Indexed annuities are often so complex due to a host of factors such as participation rates, cap rates, and the composition of the underlying index, which can make it challenging to understand what you’re truly investing in.
How to Create a DIY Annuity
Typically, annuities return between 4% and 8% annually depending on the type, but come with a host of fees like surrender charges, commission fees, and annual fees that meaningfully cut into your net retirement savings over time.
Instead, you can take a do-it-yourself approach to replicating an annuity to help generate predictable lifetime income. “With a mix of high-quality bonds, dividend-paying stocks, and a well-structured withdrawal strategy, you can replicate the benefits of an annuity while keeping full control of your money,” says Carroll.
To build your own annuity, consider the following income-generating investments to choose from:
Income-Generating Investments for DIY Annuities | ||
---|---|---|
Type | Interest Rate / Yield | Interest Paid |
12-Month Certificates of Deposit (CD) | 1.62% | Typically at maturity |
10-Year U.S. Treasuries | 4.25% | Biannually |
Investment-grade bonds | 3.55% | Biannually |
U.S. corporate bonds | 5.30% | Biannually |
5-Year Treasury Inflation Protected Securities (TIPS) | 1.63% | Biannually |
Dividend-paying funds | 3.69% | Quarterly |
Matching Investments to Annuity Types
If you’re looking to build something similar to a fixed annuity, you can construct a portfolio of high-quality bonds that generate predictable income that typically pay distributions semiannually.
In addition, you could theoretically invest in dividend-paying funds that hold companies with strong dividend track records, such as Ford Motor and Verizon. To make the most out of your investment, consider funds with low management fees that limit the impact on your net return. The iShares Select Dividend ETF, for example, has fairly low management fees of 0.38%.
If you’re comfortable with more risk in exchange for higher returns, U.S. corporate bonds pay out an interest rate of about 5.3%. In contrast, certificates of deposit have the lowest risk, but pay an interest rate of under 2%, with the interest typically paid at the end of the term.
Fast Fact
With an effective interest rate of 5.30% (as of June 2025), U.S. corporate bond yields have jumped by more than double since 2020.

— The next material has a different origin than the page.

Pb₃SSeTe in P3m1 was studied in HSE06, where its calculated electronic band gap equals 0.85 eV. Within PBEsol, LiCoGa₂ in Fm-3m is found to have a calculated electronic band gap of 0.00 eV. Within PBE, LiAlF₄ in R-3m is found to have a calculated electronic band gap of 6.40 eV. cubic perovskite CaHfO3 in Pm-3m (at 9 GPa) was studied in GW (G0W0@LDA), where its calculated electronic band gap equals 5.90 eV. Within optB88-vdW, Nb5Si3 in P63/mcm is found to have a calculated electronic band gap of 0.00 eV. Experimentally, Nb5Si3 (I4/mcm) has a band gap of 0 eV (metallic, no gap). Within PBE, Rb₅AgTe₃ in P-62m is found to have a calculated electronic band gap of 1.11 eV. Within PBE, Fe₃Co₃Ni₄ in P4mm is found to have a calculated electronic band gap of 0.00 eV. ordered Sn₀.₇₅Ge₀.₂₅O₂ in Immm (+0.5% biaxial strain in the (100) plane) was studied in PBEsol, where its calculated electronic band gap equals 0.85 eV. TaVO₅ in P2/m was studied in HSEsol, where its calculated electronic band gap equals 1.59 eV. BeCd₂ZnSe₄ in Pm (+1.5% biaxial strain in the (100) plane) was studied in PBE0@PBE, where its calculated electronic band gap equals 2.54 eV. K₂MnS₂ in Ibam (+1.6% uniaxial strain along [100]) was studied in PBEsol, where its calculated electronic band gap equals 0.69 eV. Within HSE06@PBE, GaN in P6₃/mmc (at 2 GPa) is found to have a calculated electronic band gap of 2.46 eV. In experiments on GaN (hexagonal) at ambient pressure, the band gap is 3.51 eV (direct, extrapolated to 0 K). InGa₂P₃ in P3m1 was studied in HSE06@PBE, where its calculated electronic band gap equals 1.43 eV. α-Si₃N₄ in P31c (at 1.5 GPa) was studied in PW91, where its calculated electronic band gap equals 4.61 eV. Experiment gives Si3N4 (P31c) at ambient pressure an optical gap of 5.6 eV (powder, diffuse reflectance edge). ordered HgTe₀.₂₅Se₀.₇₅ in P-43m (+3% biaxial strain in the (001) plane, other dimensions held) was studied in PBE, where its calculated electronic band gap equals 0.00 eV. Within r2SCAN, Mg₂PI in P3m1 is found to have a calculated electronic band gap of 1.78 eV. Within HSE06@PBE, 6H-SiC in P63mc (+1.5% biaxial strain in the (0001) plane, other dimensions held) is found to have a calculated electronic band gap of 2.91 eV. Experiment gives unstrained SiC (6H, P63mc) a band gap of 3.0 eV (300 K). TiReS₃Te in P3m1 was studied in r2SCAN+rVV10, where its calculated electronic band gap equals 0.00 eV. ZrAs₂ in Pnma (+6.75% shear strain between [100] and [010]) was studied in PBE, where its calculated electronic band gap equals 0.00 eV. Cd2Nb2O7 in Fd-3m was studied in PBE, where its calculated electronic band gap equals 2.08 eV. Within PW91, NbTi₃O₈ in Pmm2 (-1.2% biaxial strain in the (010) plane) is found to have a calculated electronic band gap of 0.00 eV. ordered PbHf₀.₅Zr₀.₅O₃ in P4/mmm (at 4 GPa) was studied in AM05, where its calculated electronic band gap equals 2.42 eV. ZrAl₅C₆ in C2/m was studied in LDA, where its calculated electronic band gap equals 0.00 eV. CaYAl8 in Cmmm (+1.2% uniaxial strain along [010]) was studied in r2SCAN, where its calculated electronic band gap equals 0.00 eV.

Pros and Cons of a DIY Annuity
Of course, a homegrown annuity has its own set of pros and cons.
Pros:
- Lower fees
- Full control over your money
- Greater flexibility in asset allocation
Cons:
- Requires time, planning, and investment knowledge
- Portfolio performance may vary with interest rates
- Lacks the guaranteed income floor of an annuity
It takes time to build a portfolio of investments that fit with your goals and risk tolerance. But with the right discipline, you can conceivably save yourself thousands of dollars that would otherwise be lost to the high fees that come with handing your money to an insurance company.
The Bottom Line
If you’re looking to build your own annuity with higher returns, you can choose from a number of income-generating investments that offer competitive yields. Thanks to today’s high interest rate climate, corporate bonds, investment-grade bonds, or even longer-dated Treasuries are all yielding above 4%.
By putting together a carefully constructed portfolio, a do-it-yourself approach allows you to be in full control of your own retirement savings that can leave you with more money in your pocket over the long-term.